Interestingly, and I'm sure some of you have heard this before... if people are left in an environment without light or devices which indicate time - their bodies will assume a cycle and rhythm of sleeping and eating which exceeds 24 hours and is more like 25 or 26 hours. So, when a child doesn't have a sleep routine, their big stretch of sleep will get progressively later in the day. It is only the daily routine we impose on ourselves, and cues from light levels, that allow us to be consistent in a 24 hour day. And of course, being consistent is very important in parenting.
Greg and I tried one night of Ferber and realized that we could never stand it. We just don't have the nerve to endure it. I decided it would be our back-up plan. Fortunately, we won't need to use the back-up plan. The major difference between the Sleep Lady method and Ferber is that the Sleep Lady lets you soothe your child, touch her, and speak to her. In Ferber you just stand there and leave at regular intervals.

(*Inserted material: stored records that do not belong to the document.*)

Relaxed surfaces of BaRuO3 (Pm-3m)

Miller indices refer to the conventional cell with roughly a = 4.0 Å. A slab's termination, or an adsorbate's site, needn't be the most stable one. Unless it was free, the lattice is the bulk crystal's, which may come from another functional.

A (210) slab (12 Ba, 36 O and 12 Ru atoms, net moment 24.1 μB), relaxed in r2SCAN:
60
Lattice="8.0282 0 0 0 8.9758 0 0 0 26.571" pbc="T T F"
O 2.847 0.045 6.927
O 6.067 3.35 8.05
Ru 2.263 7.923 8.118
Ba 4.15 1.752 8.771
Ba 7.989 1.761 8.809
O 2.044 6.21 8.75
O 6.062 6.12 8.88
Ru 6.069 4.45 9.521
O 1.816 8.943 9.647
O 0.061 4.335 9.674
O 4.037 4.332 9.657
Ru 2.06 4.484 9.65
O 6.085 0.115 9.757
O 2.044 2.614 10.381
Ba 7.963 7.113 10.538
Ba 4.174 7.108 10.57
O 6.063 2.649 10.695
O 4.041 0.856 11.405
O 0.025 0.909 11.499
Ru 2.045 0.886 11.46
Ru 6.065 0.892 11.494
O 2.047 5.418 11.53
O 6.056 5.354 11.495
Ba 0.025 3.597 12.374
Ba 4.069 3.588 12.37
O 6.059 8.023 12.378
O 2.048 8.08 12.381
O 2.045 1.846 13.2
O 0.04 6.29 13.278
Ru 2.048 6.308 13.28
O 4.054 6.276 13.293
Ru 6.062 6.258 13.291
O 6.059 1.744 13.371
Ba 0.055 0.003 14.201
O 2.045 4.543 14.193
O 6.062 4.486 14.19
Ba 4.039 8.969 14.197
O 6.061 7.148 15.041
Ru 2.051 2.698 15.077
O 4.039 2.681 15.072
Ru 6.059 2.704 15.111
O 2.041 7.212 15.076
O 0.027 2.734 15.166
O 2.049 0.941 15.876
Ba 0.159 5.458 16.001
Ba 3.949 5.454 16.033
O 6.058 0.977 16.19
O 2.071 3.475 16.814
O 5.83 3.624 16.924
Ru 6.074 8.083 16.921
O 0.023 8.235 16.914
O 4.075 8.231 16.897
Ru 2.055 8.116 17.05
O 2.048 6.446 17.691
Ba 0.136 1.838 17.8
Ba 3.975 1.83 17.762
O 6.059 6.356 17.821
O 2.052 0.24 18.521
Ru 6.277 4.644 18.453
O 6.862 3.546 19.644

A (310) slab (9 Ba, 27 O and 9 Ru atoms, net moment 12 μB), relaxed in r2SCAN with the first 20 atoms held:
45
Lattice="4.0141 0 0 0 12.6937 0 0 0 26.5897" pbc="T T F"
O 2.007 3.173 11.073
O 2.007 9.52 11.073
Ba 0 1.269 11.708
O 0 7.616 11.708
Ru 2.007 7.616 11.708
O 2.007 5.712 12.343
O 2.007 12.059 12.343
O 0 3.808 12.977
Ru 2.007 3.808 12.977
Ba 0 10.155 12.977
O 2.007 1.904 13.612
O 2.007 8.251 13.612
O 0 0 14.247
Ru 2.007 0 14.247
Ba 0 6.347 14.247
O 2.007 4.443 14.882
O 2.007 10.79 14.882
Ba 0 2.539 15.516
O 0 8.886 15.516
Ru 2.007 8.886 15.516
O 2.007 4.083 7.952
O 0 6.189 8.14
Ba 0 12.563 8.065
Ru 2.007 5.92 8.222
O 2.007 10.796 8.526
O 0 2.35 8.999
Ru 2.007 2.523 8.971
Ba 0 8.849 9.187
O 2.007 0.574 9.677
O 2.007 7.181 9.708
O 0 11.415 10.391
Ru 2.007 11.392 10.413
Ba 0 4.968 10.55
O 2.007 0.67 16.132
O 2.007 6.988 16.101
O 0 5.165 16.706
Ru 2.007 5.038 16.91
Ba 0 11.402 17.015
O 2.007 9.435 17.335
O 2.007 3.245 17.404
Ru 2.007 1.316 17.95
O 0 1.412 18.005
Ba 0 7.516 18.003
O 2.007 5.853 18.539
O 2.007 12.383 18.678

A (310) slab (9 Ba, 27 O and 9 Ru atoms, net moment 14.9 μB), relaxed in r2SCAN with the first 17 atoms held:
45
Lattice="4.0141 0 0 0 12.6937 0 0 0 27.2244" pbc="T T F"
O 2.007 1.904 11.708
O 2.007 8.251 11.708
O 0 0 12.343
Ru 2.007 0 12.343
Ba 0 6.347 12.343
O 2.007 4.443 12.977
O 2.007 10.79 12.977
Ba 0 2.539 13.612
O 0 8.886 13.612
Ru 2.007 8.886 13.612
O 2.007 0.635 14.247
O 2.007 6.982 14.247
O 0 5.077 14.882
Ru 2.007 5.077 14.882
Ba 0 11.424 14.882
O 2.007 3.173 15.516
O 2.007 9.52 15.516
O 2.007 0.275 7.869
Ru 2.007 11.245 8.389
O 0 11.2 8.469
Ba 0 4.936 8.692
O 2.007 9.349 9.016
O 2.007 3.226 9.204
Ba 0 1.102 9.528
O 0 7.413 9.647
Ru 2.007 7.633 9.699
O 2.007 5.669 10.291
O 2.007 12.052 10.53
O 0 3.822 11.037
Ba 0 10.14 10.994
Ru 2.007 3.754 11.052
Ba 0 7.755 16.077
O 0 1.293 16.178
Ru 2.007 1.297 16.175
O 2.007 12.106 16.731
O 2.007 5.473 16.889
Ba 0 3.753 17.418
O 0 10.271 17.358
Ru 2.007 10.253 17.569
O 2.007 1.902 18.031
Ru 2.007 6.681 18.344
O 2.007 8.503 18.421
O 0 6.423 18.474
Ba 0 0.005 18.648
O 2.007 11.083 19.192

A (221) slab (8 Ba, 24 O and 8 Ru atoms, net moment 18 μB), relaxed in r2SCAN with the first 13 atoms held:
40
Lattice="5.6768 0 0 2.8384 8.5152 0 0 0 26.5043" pbc="T T F"
Ru 2.838 0 11.914
O 1.419 4.258 11.914
O 4.258 4.258 11.914
O 2.838 1.892 12.583
Ba 5.677 1.892 12.583
Ru 2.838 3.785 13.252
O 4.258 8.042 13.252
O 7.096 8.042 13.252
O 2.838 5.677 13.921
Ba 5.677 5.677 13.921
O 1.419 3.311 14.59
O 4.258 3.311 14.59
Ru 2.838 7.569 14.59
O 4.099 1.337 8.162
Ba 5.683 7.372 8.503
O 2.998 7.838 8.473
Ru 5.474 0.917 9.268
O 4.331 5.198 9.32
O 7.019 5.222 9.316
Ba 2.81 3.024 9.76
O 5.726 2.84 9.939
O 1.583 0.518 10.457
Ru 5.673 4.723 10.479
O 4.441 0.396 10.755
Ba 2.873 6.566 11.153
O 5.686 6.649 11.228
Ba 2.85 0.903 15.077
O 5.684 0.919 15.396
O 4.269 7.179 15.871
Ru 5.692 2.859 16.001
O 7.206 7.111 16.077
O 5.783 4.757 16.516
Ba 2.907 4.742 16.56
Ru 5.667 6.516 17.349
O 1.381 2.496 17.48
O 4.432 2.476 17.499
Ba 2.945 8.379 17.933
Ru 2.886 1.635 18.034
O 5.879 8.34 18.346
O 4.255 6.15 18.443

A (221) slab (8 Ba, 24 O and 8 Ru atoms, net moment 16 μB), relaxed in r2SCAN with the first 15 atoms held:
40
Lattice="5.6768 0 0 2.8384 8.5152 0 0 0 25.8353" pbc="T T F"
O 2.838 1.892 11.245
Ba 5.677 1.892 11.245
Ru 2.838 3.785 11.914
O 4.258 8.042 11.914
O 7.096 8.042 11.914
O 2.838 5.677 12.583
Ba 5.677 5.677 12.583
O 1.419 3.311 13.252
O 4.258 3.311 13.252
Ru 2.838 7.569 13.252
Ba 2.838 0.946 13.921
O 5.677 0.946 13.921
Ru 5.677 2.838 14.59
O 4.258 7.096 14.59
O 7.096 7.096 14.59
O 4.268 5.245 8.046
O 7.086 5.245 8.046
O 5.677 2.918 8.149
Ru 5.677 1.114 8.392
Ba 2.838 3.114 8.421
O 1.535 0.347 9.013
O 4.142 0.347 9.013
Ru 5.677 4.895 9.106
Ba 2.838 6.565 9.885
O 5.677 6.543 10.071
Ru 5.677 8.503 10.509
O 1.455 4.166 10.565
O 4.222 4.166 10.565
O 5.677 4.695 15.327
Ba 2.838 4.806 15.288
Ru 5.677 6.646 15.986
O 1.191 2.247 16.177
O 4.486 2.247 16.177
O 2.838 0.015 16.577
Ba 2.838 8.281 16.667
Ru 2.838 2.019 17.013
O 4.326 6.157 17.183
O 7.027 6.157 17.183
Ba 5.677 4.127 17.965
O 2.838 3.481 18.088

A (311) slab (9 Ba, 27 O and 9 Ru atoms, net moment 18.1 μB), relaxed in r2SCAN with the first 20 atoms held:
45
Lattice="5.6768 0 0 2.8384 9.4139 0 0 0 26.0876" pbc="T T F"
O 1.419 1.284 10.926
O 4.258 1.284 10.926
Ba 2.838 5.991 10.926
O 5.677 5.991 10.926
Ru 0 0 11.531
O 2.838 3.423 12.136
Ba 5.677 3.423 12.136
O 4.258 8.13 12.136
O 7.096 8.13 12.136
Ru 5.677 6.846 12.741
Ba 2.838 0.856 13.346
O 5.677 0.856 13.346
O 4.258 5.563 13.346
O 7.096 5.563 13.346
Ru 2.838 4.279 13.952
O 1.419 2.995 14.557
O 4.258 2.995 14.557
Ba 2.838 7.702 14.557
O 5.677 7.702 14.557
Ru 5.677 1.712 15.162
O 4.462 6.444 8.217
O 6.891 6.444 8.217
Ru 2.838 7.186 8.222
Ba 5.677 1.778 8.545
O 2.838 1.634 8.597
Ru 5.677 5.144 9.014
O 2.838 8.704 9.468
O 1.398 3.81 9.648
O 4.279 3.81 9.648
Ba 5.677 8.62 9.784
Ru 2.838 2.588 10.215
O 1.408 0.434 15.723
O 4.269 0.434 15.723
O 2.838 5.29 15.725
Ba 5.677 5.13 15.924
Ru 5.677 8.579 16.449
O 5.677 2.417 16.909
Ba 2.838 2.608 17.046
O 4.228 7.429 17.018
O 7.125 7.429 17.018
Ru 2.838 5.874 17.532
Ba 5.677 0.012 18.088
O 2.838 0.148 18.054
O 1.512 4.842 18.131
O 4.165 4.842 18.131

Relaxed surfaces of Co5Ga8 (P4/mmm)

Miller indices refer to the conventional cell with roughly a = 5.7 Å, c = 5.5 Å. A slab's termination, or an adsorbate's site, needn't be the most stable one. Unless it was free, the lattice is the bulk crystal's, which may come from another functional.

A (110) slab (15 Co and 24 Ga atoms, net moment 0.8 μB), relaxed in r2SCAN with the first 13 atoms held:
39
Lattice="5.4368 0 0 0 8.0994 0 0 0 24.1533" pbc="T T F"
Ga 1.381 0.037 11.06
Ga 4.056 0.037 11.06
Co 0 2.065 11.065
Co 2.718 2.065 11.065
Ga 1.381 4.094 11.07
Ga 4.056 4.094 11.07
Co 0 6.115 11.065
Co 2.718 6.115 11.065
Co 0 0.049 13.09
Ga 1.381 2.079 13.094
Ga 4.056 2.079 13.094
Ga 1.381 6.118 13.086
Ga 4.056 6.118 13.086
Ga 1.306 0.099 6.786
Ga 4.131 0.099 6.786
Ga 1.377 4.141 6.82
Ga 4.06 4.141 6.82
Co 2.718 2.062 7.038
Co 2.718 6.226 7.012
Co 0 2.166 7.138
Co 0 6.126 7.112
Ga 1.393 2.081 9.033
Ga 4.044 2.081 9.033
Ga 1.397 6.146 9.018
Ga 4.04 6.146 9.018
Co 0 4.128 9.074
Ga 1.389 4.074 15.018
Ga 4.048 4.074 15.018
Co 0 2.028 15.1
Co 2.718 2.001 15.106
Co 0 6.101 15.123
Co 2.718 6.143 15.089
Ga 1.36 0.019 15.226
Ga 4.077 0.019 15.226
Co 0 4.06 16.993
Ga 1.463 2.343 17.194
Ga 3.973 2.343 17.194
Ga 1.464 5.79 17.191
Ga 3.973 5.79 17.191

A (101) slab (15 Co and 24 Ga atoms, net moment 2.9 μB), relaxed in r2SCAN with the first 13 atoms held:
39
Lattice="5.7156 0 0 0 7.9051 0 0 0 23.919" pbc="T T F"
Co 2.858 1.443 10.968
Ga 1.428 3.399 10.957
Ga 4.288 3.399 10.957
Co 0 5.395 10.968
Co 2.858 5.395 10.968
Ga 1.428 7.392 10.98
Ga 4.288 7.392 10.98
Ga 1.428 1.326 12.921
Ga 4.288 1.326 12.921
Co 2.858 3.313 12.942
Co 0 7.265 12.942
Ga 1.428 5.299 12.962
Ga 4.288 5.299 12.962
Ga 1.315 7.527 6.902
Ga 4.4 7.527 6.902
Co 2.858 1.452 6.976
Ga 1.539 3.589 6.983
Ga 4.176 3.589 6.983
Co 0 1.725 7.078
Co 2.858 5.711 7.067
Ga 1.388 5.493 8.91
Ga 4.327 5.493 8.91
Ga 1.471 1.557 8.967
Ga 4.244 1.557 8.967
Co 0 3.505 9.049
Co 2.858 7.446 9.12
Co 0 1.269 14.848
Co 2.858 1.269 14.946
Co 2.858 5.173 14.873
Ga 1.397 7.151 14.905
Ga 4.318 7.151 14.905
Ga 1.43 3.252 14.986
Ga 4.285 3.252 14.986
Co 2.858 7.04 16.722
Co 0 3.072 16.857
Ga 1.422 1.056 17.039
Ga 4.293 1.056 17.039
Ga 1.42 5.127 16.994
Ga 4.296 5.127 16.994

A (221) slab (30 Co and 48 Ga atoms, net moment 5.5 μB), relaxed in r2SCAN with the first 30 atoms held:
78
Lattice="8.0994 0 0 -4.0334 11.6032 0 0 0 25.4136" pbc="T T F"
Ga 0.037 2.237 10.805
Ga 4.094 2.241 10.815
Ga -1.981 8.039 10.807
Ga 2.079 8.042 10.814
Co 2.065 0.986 11.277
Co 6.115 0.986 11.277
Ga 2.079 5.536 11.747
Ga 6.118 5.533 11.74
Ga 0.061 11.338 11.748
Ga 4.103 11.334 11.738
Co 0.049 4.24 12.225
Co -1.968 10.042 12.225
Co 2.082 10.042 12.225
Ga 2.079 2.947 12.711
Ga 6.118 2.944 12.704
Ga 0.061 8.749 12.713
Ga 4.103 8.745 12.702
Co -1.968 7.494 13.174
Co 2.082 7.494 13.174
Ga 2.079 0.441 13.644
Ga 6.118 0.438 13.637
Ga 0.061 6.243 13.646
Ga 4.103 6.239 13.636
Co 2.082 4.947 14.123
Co 6.131 4.947 14.123
Co 4.115 10.748 14.123
Ga 0.061 3.654 14.61
Ga 4.103 3.65 14.6
Ga -1.954 9.455 14.609
Ga 2.084 9.453 14.602
Ga 0.076 0.657 7.356
Ga 4.097 0.763 7.395
Co -1.979 11.056 7.642
Co 2.14 11.059 7.59
Ga 0.072 9.74 7.716
Ga 4.132 9.662 7.8
Ga 2.486 4.366 7.901
Ga 5.732 4.397 7.863
Co 4.131 2.869 8.525
Co -1.907 8.613 8.549
Co 2.06 8.593 8.527
Ga 0.066 7.235 8.697
Ga 4.129 7.249 8.692
Ga 2.065 1.609 8.786
Ga 6.164 1.599 8.778
Co -1.962 6.1 9.393
Co 2.098 6.105 9.39
Ga 0.065 4.801 9.722
Ga -1.994 10.625 9.882
Ga 2.1 10.631 9.851
Ga 4.108 4.874 10.032
Co 2.064 3.519 10.332
Co 6.149 3.526 10.33
Co 0.073 9.351 10.343
Co 2.057 2.412 15.081
Co 6.142 2.423 15.09
Ga 4.086 1.086 15.449
Ga -2.014 6.968 15.451
Ga 2.098 6.984 15.459
Ga 0.037 1.162 15.681
Co -1.993 11.434 15.991
Co 2.076 11.454 15.987
Co 4.082 5.687 16.13
Ga 0.055 10.07 16.314
Ga 2.121 4.307 16.639
Ga 6.064 4.34 16.635
Ga 4.091 10.202 16.62
Co -1.975 8.846 16.968
Co 2.075 8.867 16.96
Ga 2.385 1.891 17.452
Ga 5.749 1.907 17.455
Ga 0.066 7.642 17.613
Co 2.163 6.445 17.718
Co -2.06 6.495 17.718
Ga 4.079 7.82 17.677
Co 4.065 0.407 17.792
Ga -1.558 10.533 18.511
Ga 1.654 10.557 18.479

A (211) slab (25 Co and 40 Ga atoms, net moment 2.9 μB), relaxed in r2SCAN with the first 19 atoms held:
65
Lattice="7.8884 0 0 0.3942 9.7469 0 0 0 25.6448" pbc="T T F"
Ga 4.453 3.729 11.649
Co 0.394 1.3 11.663
Ga 0.477 3.753 11.666
Co 0.591 6.174 11.663
Ga 0.706 8.594 11.659
Ga 4.618 8.619 11.677
Ga 2.381 0.438 12.818
Ga 6.296 0.465 12.838
Co 2.465 2.892 12.822
Co 6.409 2.892 12.822
Ga 2.549 5.347 12.827
Ga 6.522 5.319 12.807
Co 6.606 7.766 12.822
Ga 4.453 2.032 13.978
Ga 0.477 2.056 13.996
Co 4.535 4.484 13.982
Ga 0.706 6.913 13.968
Ga 4.618 6.937 13.986
Co 4.733 9.358 13.982
Ga 4.397 6.505 7.001
Ga 0.497 7.206 7.073
Ga 0.256 2.321 7.155
Co 0.445 4.779 7.223
Co 0.49 9.658 7.173
Ga 2.497 3.697 8.009
Ga 6.155 3.794 7.979
Ga 6.345 8.672 7.996
Ga 2.458 8.573 8.138
Co 2.426 6.095 8.152
Co 6.401 6.212 8.151
Co 6.216 1.352 8.346
Ga 4.122 0.56 9.162
Co 4.329 2.968 9.315
Co 4.473 7.856 9.307
Ga 0.359 0.574 9.375
Ga 0.449 5.439 9.431
Ga 4.465 5.373 9.411
Ga 2.507 7.01 10.438
Ga 6.503 7.004 10.432
Ga 2.406 2.116 10.468
Ga 6.265 2.16 10.54
Co 2.46 4.559 10.548
Co 2.661 9.432 10.537
Co 6.596 9.42 10.498
Co 2.483 1.22 15.1
Ga 6.535 3.643 15.07
Co 6.609 6.119 15.125
Ga 2.77 8.534 15.08
Ga 2.611 3.645 15.245
Co 2.714 6.074 15.168
Ga 6.649 8.551 15.17
Ga 0.393 0.419 16.137
Co 0.814 7.701 16.214
Co 0.605 2.862 16.265
Ga 4.38 0.338 16.446
Ga 4.616 5.249 16.473
Ga 0.828 5.267 16.454
Co 6.668 4.464 17.235
Co 2.726 9.384 17.341
Ga 2.979 7.113 17.373
Co 6.794 9.306 17.392
Ga 6.51 2.022 17.468
Ga 6.721 6.887 17.542
Ga 2.19 1.915 17.691
Ga 0.856 9.045 18.647

A (110) slab (30 Co and 48 Ga atoms, net moment 1.6 μB), relaxed in r2SCAN:
78
Lattice="5.4368 0 0 0 16.1987 0 0 0 26.1765" pbc="T T F"
Ga 1.467 1.805 6.946
Ga 3.969 1.805 6.946
Ga 1.463 14.574 6.958
Ga 3.974 14.574 6.958
Co 0 0.098 7.16
Ga 1.363 4.238 8.821
Ga 4.074 4.238 8.821
Ga 1.297 8.207 8.797
Ga 4.14 8.207 8.797
Ga 1.361 12.159 8.872
Ga 4.076 12.159 8.872
Co 0 2.176 9.013
Co 2.718 2.22 9.018
Co 2.718 6.268 9.035
Co 0 14.231 9.019
Co 2.718 14.172 9.036
Ga 1.389 0.09 9.133
Ga 4.048 0.09 9.133
Co 2.718 10.131 9.085
Co 0 6.175 9.151
Co 0 10.227 9.204
Ga 1.383 2.12 11.028
Ga 4.054 2.12 11.028
Co 0 4.125 11.017
Ga 1.394 6.183 11.05
Ga 4.043 6.183 11.05
Ga 1.386 14.211 11.048
Ga 4.051 14.211 11.048
Ga 1.393 10.155 11.092
Ga 4.044 10.155 11.092
Co 0 12.23 11.088
Ga 1.379 4.094 13.033
Ga 4.058 4.094 13.033
Ga 1.38 0.045 13.059
Ga 4.057 0.045 13.059
Co 0 2.071 13.057
Co 2.718 2.074 13.06
Co 0 6.115 13.088
Co 2.718 6.115 13.088
Ga 1.379 8.137 13.144
Ga 4.058 8.137 13.144
Co 0 10.16 13.12
Co 2.718 10.156 13.116
Ga 1.38 12.186 13.117
Ga 4.057 12.186 13.117
Co 0 14.215 13.088
Co 2.718 14.215 13.088
Co 0 0 15.088
Ga 1.393 2.076 15.084
Ga 4.044 2.076 15.084
Ga 1.394 6.048 15.127
Ga 4.043 6.048 15.127
Ga 1.383 10.11 15.149
Ga 4.054 10.11 15.149
Ga 1.386 14.219 15.128
Ga 4.051 14.219 15.128
Co 0 8.106 15.16
Co 0 2.003 16.973
Co 0 6.055 17.025
Ga 1.389 12.14 17.043
Ga 4.048 12.14 17.043
Co 2.718 2.099 17.092
Co 2.718 5.962 17.142
Co 2.718 14.257 17.14
Co 2.718 10.01 17.159
Co 0 10.055 17.164
Co 0 14.198 17.157
Ga 1.361 0.071 17.305
Ga 4.076 0.071 17.305
Ga 1.297 4.023 17.379
Ga 4.14 4.023 17.379
Ga 1.363 7.993 17.356
Ga 4.074 7.993 17.356
Co 0 12.132 19.017
Ga 1.467 10.426 19.231
Ga 3.969 10.426 19.231
Ga 1.463 13.855 19.219
Ga 3.974 13.855 19.219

Now, while Rebecca *is* sleeping well now (naps and through the night), the phase of her sleeping is off - that is, her bedtime is a little more "night owl" than we would like. Her bedtime seems to be consistently midnight. I will have to gradually change that by waking her up a little earlier every morning (say by 15 minutes), and adjusting her bedtime (all while not allowing her to retrieve her 15 minutes during an afternoon nap). But that is a task for when I am back in Ottawa.